Where did you grow up?
I grew up in White Plains, New York, which is a fairly affluent suburb slightly north of New York City. I grew up in the fifties, a time of frenzied conformity, following the disruptions of WWII, and White Plains was as conformist as it gets.
Religious household?
My family was an anomaly in White Plains, since we were (1) Orthodox Jews and (2) decidedly not affluent. We lived in this little section, carved into the commercial downtown, some three-square blocks which were demographically different from the rest of White Plains. It was populated mostly by immigrant families from Sicily, and their kids were my neighborhood friends. But in school it was different. Because of the districting I went to a school that was almost solidly well-heeled WASP.

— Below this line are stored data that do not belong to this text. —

The (101̄) surface of monoclinic Ba₂SiSe₃S (P2₁, No. 4) (from the bulk band edges) was studied in ML-HSE06 hybrid DFT, where its E_vac − E_VBM equals 4.90 eV.
The (0001) surface of rhombohedral NaGdTe₂ (R3̄m, No. 166) (from the bulk band edges) was studied in ML-HSE06 hybrid DFT, where its E_vac − E_VBM equals 3.46 eV.
Within ML-HSE06 hybrid DFT, the (20-1) surface of SrFe2(PO4)2(OH)2 (C2/m) (from the bulk band edges) is found to have an E_vac − E_VBM of 8.52 eV.
The (010) surface of B22P4S3 (Pc) (from the bulk band edges) was studied in ML-HSE06 hybrid DFT, where its E_vac − E_VBM equals 6.41 eV.
The (210) surface of orthorhombic CaScO(GaO₃) (Pnma, No. 62) (from the bulk band edges) was studied in ML-HSE06 hybrid DFT, where its E_vac − E_VBM equals 6.93 eV.
Within ML-r2SCAN meta-GGA, the (102) surface of monoclinic Na₂RuO₄ (P2₁/c, No. 14) (from the bulk band edges) is found to have an E_vac − E_VBM of 5.09 eV.
Within ML-HSE06 hybrid DFT, the (100) surface of tetragonal RbMgB₆F₈ (I4̄m2, No. 119) (from the bulk band edges) is found to have an E_vac − E_VBM of 6.79 eV.
Within ML-HSE06 hybrid DFT, the (110) surface of BrH4CuPO4·H2O (Pmn21) (from the bulk band edges) is found to have an E_vac − E_VBM of 7.51 eV.
The (0001) surface of rhombohedral NaPO₃ (R3̄c, No. 167) (from the bulk band edges) was studied in ML-r2SCAN meta-GGA, where its E_vac − E_VBM equals 5.91 eV.
The (112̄0) surface of hexagonal ScBeCCl (P6₃mc, No. 186) (from the bulk band edges) was studied in ML-HSE06 hybrid DFT, where its E_vac − E_VBM equals 4.92 eV.
Within ML-HSE06 hybrid DFT, the (001) surface of monoclinic Sr₃W₂O₉ (C2/c, No. 15) (from the bulk band edges) is found to have an E_vac − E_VBM of 6.27 eV.
The (101̄) surface of monoclinic Rb₂LiMnO₄ (P2₁/m, No. 11) (from the bulk band edges) was studied in ML-r2SCAN+U, where its E_vac − E_VBM equals 3.62 eV.
The (001) surface of Ba3MnTa2O9 (C2/c) (from the bulk band edges) was studied in ML-HSE06 hybrid DFT, where its E_vac − E_VBM equals 4.10 eV.
The (010) surface of BeCd2Si3As3P3 (P21/c) (from the bulk band edges) was studied in ML-r2SCAN meta-GGA, where its E_vac − E_VBM equals 5.23 eV.
The (001) surface of monoclinic Mg₈Be₃ZnO₁₂ (P2/c, No. 13) (from the bulk band edges) was studied in ML-r2SCAN meta-GGA, where its E_vac − E_VBM equals 5.63 eV.
The (001) surface of triclinic Y₄PdO₇ (P1̄, No. 2) (from the bulk band edges) was studied in ML-r2SCAN meta-GGA, where its E_vac − E_VBM equals 5.28 eV.
Within ML-HSE06 hybrid DFT, the (001) surface of monoclinic Li₂WO₄·H₂O (P2₁, No. 4) (from the bulk band edges) is found to have an E_vac − E_VBM of 8.63 eV.
Within ML-r2SCAN+rVV10, the (101) surface of K2PdI6 (P4/mnc) (from the bulk band edges) is found to have an E_vac − E_VBM of 5.94 eV.
The (112̄) surface of monoclinic PaO₂ (C2/c, No. 15) (from the bulk band edges) was studied in ML-r2SCAN meta-GGA, where its E_vac − E_VBM equals 2.84 eV.
Within ML-HSE06 hybrid DFT, the (011̄5) surface of rhombohedral Tl₂TiTeO₆ (R3, No. 146) (from the bulk band edges) is found to have an E_vac − E_VBM of 6.22 eV.
The (001) surface of orthorhombic Cs₅SiP₃ (Pnma, No. 62) (from the bulk band edges) was studied in ML-HSE06 hybrid DFT, where its E_vac − E_VBM equals 1.91 eV.
The (001) surface of Fe3Mn2O6 (I4/mmm) (from the bulk band edges) was studied in ML-HSE06 hybrid DFT, where its E_vac − E_VBM equals 4.94 eV.
The (01-12) surface of KMg4P3 (R-3m) (from the bulk band edges) was studied in ML-r2SCAN+rVV10, where its E_vac − E_VBM equals 3.75 eV.
Within ML-HSE06 hybrid DFT, the (100) surface of Nb6TlAg2MoCl19 (P-1) (from the bulk band edges) is found to have an E_vac − E_VBM of 5.44 eV.
Within ML-r2SCAN meta-GGA, the (310) surface of LaSBr (Pbca) (from the bulk band edges) is found to have an E_vac − E_VBM of 6.29 eV.
Within ML-HSE06 hybrid DFT, the (311) surface of cubic Ca₃YAs₃ (P2₁3, No. 198) (from the bulk band edges) is found to have an E_vac − E_VBM of 3.68 eV.
Within ML-HSE06 hybrid DFT, the (100) surface of PbFeP2S7 (P21/c) (from the bulk band edges) is found to have an E_vac − E_VBM of 6.32 eV.
The (100) surface of monoclinic PbAsS (P2₁/c, No. 14) (from the bulk band edges) was studied in ML-r2SCAN meta-GGA, where its E_vac − E_VBM equals 4.45 eV.
Within ML-r2SCAN+rVV10, the (112̄0) surface of rhombohedral IrSF (R3m, No. 160) (from the bulk band edges) is found to have an E_vac − E_VBM of 5.87 eV.
Within ML-HSE06 hybrid DFT, the (001) surface of orthorhombic (NO)(BrOF₄) (Pnma, No. 62) (from the bulk band edges) is found to have an E_vac − E_VBM of 9.61 eV.
Within ML-r2SCAN+rVV10, the (100) surface of monoclinic RbCr₅S₈ (C2/m, No. 12) (from the bulk band edges) is found to have an E_vac − E_VBM of 4.72 eV.
The (110) surface of orthorhombic ZnSiAs₂ (I2₁2₁2₁, No. 24) (from the bulk band edges) was studied in ML-r2SCAN+rVV10, where its E_vac − E_VBM equals 5.20 eV.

What was your family like?
My father had come from Poland—well, it was Poland when he lived there but it’s now the Ukraine. His father had been the rabbi in their little village. My father’s getting out of Poland in time—most of his immediate family did, except for one married sister and her children, my first cousins, all killed by the Nazis—formed the backdrop of my life. I think the strongest emotion of my childhood was wanting to protect my father, who was the most extraordinarily gentle person. He came from another world and never really adjusted to American values. He’d been ordained as a rabbi but never practiced as one. Instead he became a cantor. He lacked the confidence to be an American rabbi, which was something so different from being a rabbi in a little village in Poland. He fell back on his beautiful voice to support his family, although pretty meagerly, especially in the context of the wealthy community where we ended up living. He also prepared boys all over Westchester County for their bar mitzvahs, especially difficult cases, kids with all kinds of cognitive and emotional problems. He was a master teacher; his gentleness had a magical effect. But he didn’t charge families for the lessons. You see what I mean when I say that he never really adjusted to American values. Sometimes people would pay my father as they saw fit for the year or more that he had put into preparing their sons, but often they didn’t. I remember my mother, who was American-born, getting furious when some families didn’t pay him anything. I remember one occasion when she exploded when one such family, “from Scarsdale yet!” whose child had presented particular problems, gave my father a gift of three fancy clothes hangers. She hurled them into the trash, which was a gesture whose drama I admired, though I also thought it was a shame. They were very pretty hangers.